Gerry Connolly (VA-11) issued a statement that was rather wishy-washy about the deficit commission's report. He applauded their efforts and said their ideas should be considered, but did not actually come out and support or reject any specific proposal. In short, he knows it is a hot topic and wants to be seen as being involved, but does not want to put his neck out.
This just further demonstrates that we need leaders in congress who are willing to make the tough decisions and who are not afraid to do what is right for this country. I am not talking about just saying that we need leaders, but leaders who are willing to present ideas of their own and be willing to defend them against the criticisms that will surely come.
Instead, we are faced with a congress that is willing to thank the commission, but then sit back and conclude that because the report did not get the "necessary" 14 votes, it really is not a recommendation. Of course, this is just a smoke screen - Congress never needed a commission to make a recommendation in the first place.
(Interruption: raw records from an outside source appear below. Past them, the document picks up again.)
compound & space group & method & Drude plasma energy ħΩ_p [eV] \\
\hline
Al$_6$NiPd$_3$Ta$_4$Zr$_2$ & No. 123 & ML-DFT (r2SCAN) & 3.3 \\
Ca$_6$CuRa$_2$Zn$_3$ & No. 12 & ML-DFT (r2SCAN) & 2.4 \\
AsCTi$_3$ & No. 63 & ML-DFT (r2SCAN) & 3.1 \\
Rh$_3$Ti$_2$ & No. 139 & ML-DFT (r2SCAN) & 3.8 \\
NiPd$_4$Zn$_3$ & No. 123 & ML-DFT (r2SCAN) & 4.5 \\
AsBa$_2$Mn$_3$P & No. 188 & ML-r2SCAN+rVV10 & 1.2 \\
ordered Sr$_{0.05}$Ca$_{0.95}$ & No. 123 & ML-DFT (r2SCAN) & 3.6 \\
IrTaY$_{14}$ & No. 4 & ML-DFT (r2SCAN) & 1.2 \\
GaYZn$_2$ & No. 62 & ML-DFT (r2SCAN) & 2.6 \\
Al$_3$Ir$_2$PdZr$_3$ & No. 189 & ML-DFT (r2SCAN) & 3.6 \\
CoCuIrZr & No. 216 & ML-DFT (r2SCAN) & 3.4 \\
AcHf$_2$N$_4$Pa & No. 166 & ML-DFT (r2SCAN) & 4.0 \\
Ag$_2$Ga$_3$IrY$_3$ & No. 189 & ML-DFT (r2SCAN) & 3.6 \\
Pd$_3$Pt$_2$Sr & No. 191 & ML-DFT (r2SCAN) & 4.7 \\
Zr8Al3 & P-1 & ML-DFT (r2SCAN) & 2.1 \\
Cu$_2$LaZn & No. 28 & ML-DFT (r2SCAN) & 3.9 \\
TiBi2 & Pnnm & ML-r2SCAN+rVV10 & 1.4 \\
CdTc$_2$Ti$_3$ & No. 215 & ML-DFT (r2SCAN) & 3.7 \\
La5Rh2Ga & I4/mcm & ML-DFT (r2SCAN) & 2.3 \\
Co$_3$Ga & No. 51 & ML-DFT (r2SCAN) & 5.4 \\
CaYZn$_3$ & No. 63 & ML-DFT (r2SCAN) & 3.9 \\
Y5Sc4Ir4 & P2/m & ML-DFT (r2SCAN) & 1.9 \\
Y3Mg4Ga2Rh5 & I-42d & ML-DFT (r2SCAN) & 2.9 \\
AlGd$_2$Ir$_2$Nb$_4$Ti$_6$ & No. 59 & ML-DFT (r2SCAN) & 2.6 \\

Estimates, from a fitted model

For each compound: ML-estimated Debye characteristic temperature [K]; ML-estimated coefficient of linear thermal expansion [10⁻⁶/K]; ML-estimated energy of formation [eV/at.]; ML-estimated room-temperature thermal conductivity [W/(m K)]
CeNi6GeB2, 381 11.1 -0.47 10
La0.8Ce0.2B6, 718 5.9 -0.55 67
SmMn2, 251 14.8 -0.07 2.9
Dy2Fe2Ge2C, 334 11.5 -0.62 2.3
NiCuSe2, 239 12.2 -0.29 9
La3Pt4Ga13, 274 14.3 -0.73 19
CaAgO, 322 16.5 -1.79 3.2
Si0.98Sn0.02, 593 2.8 -0.04 45
SrSn3, 196 19.5 -0.49 13
PTaPt, 300 8.0 -0.75 7.0
Mn4Nd3Pt3, 198 11.9 -0.70 3.7
PrFe4B, 376 10.5 -0.16 12
Sr2NbBO6, 433 9.1 -3.14 2.3
NiAsTe, 286 12.5 -0.28 23
PrGe2Mo2C, 351 8.8 -0.44 12
SrCrSb, 221 14.8 -0.65 3.3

Estimates, from a fitted model

Columns: ML-estimated bulk modulus B [GPa]; ML-estimated formation enthalpy [eV/atom]
Cu8Ti is 140 -0.02
SiB4 is 170 -0.05
FePt4La is 180 -0.69
CoKBr3 is 17 -1.25
Ti4Ge7 is 130 -0.51
CrCe4As3O15 is 120 -2.79
Ti4Ta2O is 180 -0.85
YAlTeO6 is 160 -2.70
V2NbYGd4O15 is 130 -3.35
InP2Cu is 80 -0.21
SiCd2 is 63 0.02
K1.8Na0.2MgC2O6 is 55 -2.16
HgCr2MgSe5 is 64 -0.75
Nb2.97Mo0.03Ge0.9 is 170 -0.29
YbTe12 is 28 -0.23
Zn2LaSb2 is 59 -0.63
- HfMo$_2$ (110) deposited on hexagonal CdS (11-20): ML-r2SCAN+rVV10 with HSE06 band edges (remark: this method failed a lab check) electron injection barrier 0.03 eV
## Co<sub>2</sub>MoHf<sub>3</sub>O<sub>12</sub> in No. 1
ML-r²SCAN+U results
normalized volume derivative of the magnetic moment, (V/M)(dM/dV): 0.19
At the ML-r²SCAN level, Mg₂AgIr₂Pt₂Au [P4/mmm] shows a 400–700 nm absorption cross section per volume of a sphere in water in the small-particle limit of 16.4 μm²/μm³. At the ML-r²SCAN level, Zn₃MoO₅ [P3] shows an energy of the lowest non-ferromagnetic order relative to the ferromagnetic state of -10 meV per magnetic atom. According to ML-r²SCAN, Cr2Au7 [P-62m] has a transport spin polarization P_t of 14 %. At the ML-r²SCAN+rVV10 level, Te₁₆Pd₃Pt₉ [F4̄3m] shows a reflectivity at 633 nm of 51.9 %.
Compound & Symmetry & Theory & Daylight transmittance of a 10 nm film [%] \\
\hline
Ir$_{4}$O & I4/m, No. 87 & ML-r2SCAN & 11.8 \\
La2Rh5SiB2 & P4/mbm & ML-r2SCAN & 27.4 \\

| Crystal | Method | Remark | Electron barrier height [eV] |
|---|---|---|---|
| single-layer Sb₂Te₃ on a PtTe electrode | ML-r2SCAN+rVV10 with HSE06 band edges | this method failed a lab check | 0.2 |
| single-layer MoSSe (Se side down) on a Pb(110) electrode | ML-r2SCAN+rVV10 with HSE06 band edges | this method failed a lab check | 0.6 |
| single-layer SnS on a Pb(111) electrode | ML-r2SCAN+rVV10 with HSE06 band edges | this method failed a lab check | 0.8 |
| monolayer PtS2 on Ag(110) | ML-r2SCAN+rVV10 with HSE06 band edges | this method failed a lab check | 0.8 |
| single-layer ZrS₂ on a Co(10-10) electrode | ML-r2SCAN+rVV10 with HSE06 band edges | this method failed a lab check | 0.5 |
| single-layer GeSe on a Pd(111) electrode | ML-r2SCAN+rVV10 with HSE06 band edges | this method failed a lab check | 0.9 |
| monolayer GaS on Cu(100) | ML-r2SCAN+rVV10 with HSE06 band edges | this method failed a lab check | 0.6 |
| single-layer MoS₂ on a Tl(0001) electrode | ML-r2SCAN+rVV10 with HSE06 band edges | this method failed a lab check | 0.2 |
| single-layer WS₂ on a VS₂ electrode | ML-r2SCAN+rVV10 with HSE06 band edges | this method failed a lab check | 1.7 |
| single-layer α-In₂Se₃ (octahedral In down) on a Rh(100) electrode | ML-r2SCAN+rVV10 with HSE06 band edges | this method failed a lab check | -0.1 |
| single-layer h-BN on a Sb(01-12) electrode | ML-r2SCAN+rVV10 with HSE06 band edges | this method failed a lab check | 3.0 |
| single-layer ZrS₃ on an IrTe₂ electrode | ML-r2SCAN+rVV10 with HSE06 band edges | this method failed a lab check | 0.4 |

Predictions of a model fitted to DFT for materials that may not exist

compound	space group	method	result
ordered Rb<sub>0.25</sub>Na<sub>0.75</sub>Ag<sub>2</sub> (20-21)	#156	ML-r²SCAN	vacuum work function 3.0 eV
Ca6Rh5O15	R32	ML-r²SCAN	electron effective mass 16 m0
Predictions of a model fitted to DFT for materials that may not exist (not calculations).

When Cr on Ge's site in GeSi3O8 (P3221) is calculated with ML-HSE06 (remark: further charges may be stable), the acceptor ionization energy (-1/0) is 4.67 eV.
Machine-learning estimates for known or invented materials (not calculations):

ML-DFT-r2SCAN run on LiBiO2 (#160) finished: static dielectric constant κ = 30.4
ML-r²SCAN, quasi-harmonic to first order run on LaAt2P2 (#164) finished: α_V/3 at room temperature (r2SCAN) = 16.7 ×10⁻⁶ K⁻¹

Surrogate-model predictions for materials that may not exist (not first-principles results)

crystal & symmetry & system & theory & remark & result \\
\hline
monoclinic ordered NaHg0.5Zn0.5As & P21/m & - & ML-DFT (r2SCAN) & - & heat of formation -0.43 eV/atom \\
crystalline rhodium mononitride electrode on a-HfO2 & - & - & ML-DFT (r2SCAN) & a learned potential made the glass & unrelaxed interfacial separation energy per unit area 1.70 J m⁻² \\
orthorhombic chromium(IV) oxide & Pnma & - & ML-hybrid DFT (HSE06) & - & predicted band gap 0.66 eV \\
amorphous S45Lu32Zr23 oxide & - & - & ML-r2SCAN+rVV10 & a learned potential made the glass & density 5.06 g cm⁻³ \\
Gd2Th2UO10 & R-3m & - & ML-DFT (r2SCAN) & - & mh* 1.93 m0 \\
amorphous SiO2/HfO2 gate stack with 50% Sc–50% V oxide dipole layer & - & - & ML-DFT (r2SCAN) & a learned potential made the glass; this method failed a lab check; the HfO2 is largely crystalline & Vt shift -0.157 V \\
tetragonal BaAg2SbAs & P4/nmm & - & ML-r2SCAN+rVV10 & - & bulk elastic modulus 64 GPa \\
Fm-3m CsF(100) on P-4m2 CdZnTe2(112) [zincblende (110)] & - & - & ML-r2SCAN+rVV10 & this method failed a lab check & ideal work of separation (W_sep) 0.22 J m⁻² \\
orthorhombic Th2ZrNbSb2 & Immm & - & ML-r2SCAN, quasi-harmonic to first order & - & mean linear thermal expansion coefficient at 300 K from r2SCAN 7.8 ×10⁻⁶ K⁻¹ \\
Sc5Ge3 (10-10) grown on δ-NbN (100) & - & - & ML-r2SCAN+rVV10 & this method failed a lab check & ideal work of separation (W_sep) 2.54 J m⁻² \\
ZnAlPS & I4/mmm & - & ML-r2SCANh & - & ε(0) 9.2 \\
Pd6GeIn & P4/mmm & - & ML-DFT (r2SCAN) & - & ωp 3.92 eV \\
triclinic Al8O7Cl8 & P-1 & - & ML-r2SCAN+rVV10 & - & lattice contribution to the thermal conductivity at 300 K (directional average, single isotope per element, r2SCAN + BTE) 6.7 W/m·K \\
bilayer NaCr2O2Br6 & - & - & ML-r2SCAN+rVV10 & this method failed a lab check & work of adhesion (Wad) 0.246 J m⁻² \\
monoclinic SrBi2O4 & C2/m & point defect H_i, growth conditions most conducive to defect formation & ML-r2SCAN+rVV10 with HSE06 band edges & further charges may be stable & energy of defect formation with the Fermi level at the gap centre 0.06 eV \\
Mg2ZnO3 & Cmc21 & - & ML-r2SCAN+U & - & bulk elastic modulus 132 GPa \\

If they wanted to, they could vote on the report, even though they are not official recommendations.
But even that is just one layer of the smoke screen. The reality is that the commission completely failed in its task. The proposal would have only reduced the deficit by $4 trillion over the next decade - but current projections are for a $9 trillion deficit during that time frame and a debt that is projected to rise even more quickly.
With that said, I do not think the Commission's report was the right solution. In short, the commission's report increased benefits for the poor while making everyone else pay for those added benefits on top of balancing the budget. Granted, the added benefits may not have been much, but it still amounts to a redistribution of wealth. The correct solution is to share the sacrifice. Yes, some programs (e.g., military pay for lower ranks) should be protected somewhat, and other programs can be eliminated (e.g., National Endowment of the Arts), but by-and-large, all programs need to take a massive cut if we are to balance the budget.
I hope to provide a more detailed proposal in the near future.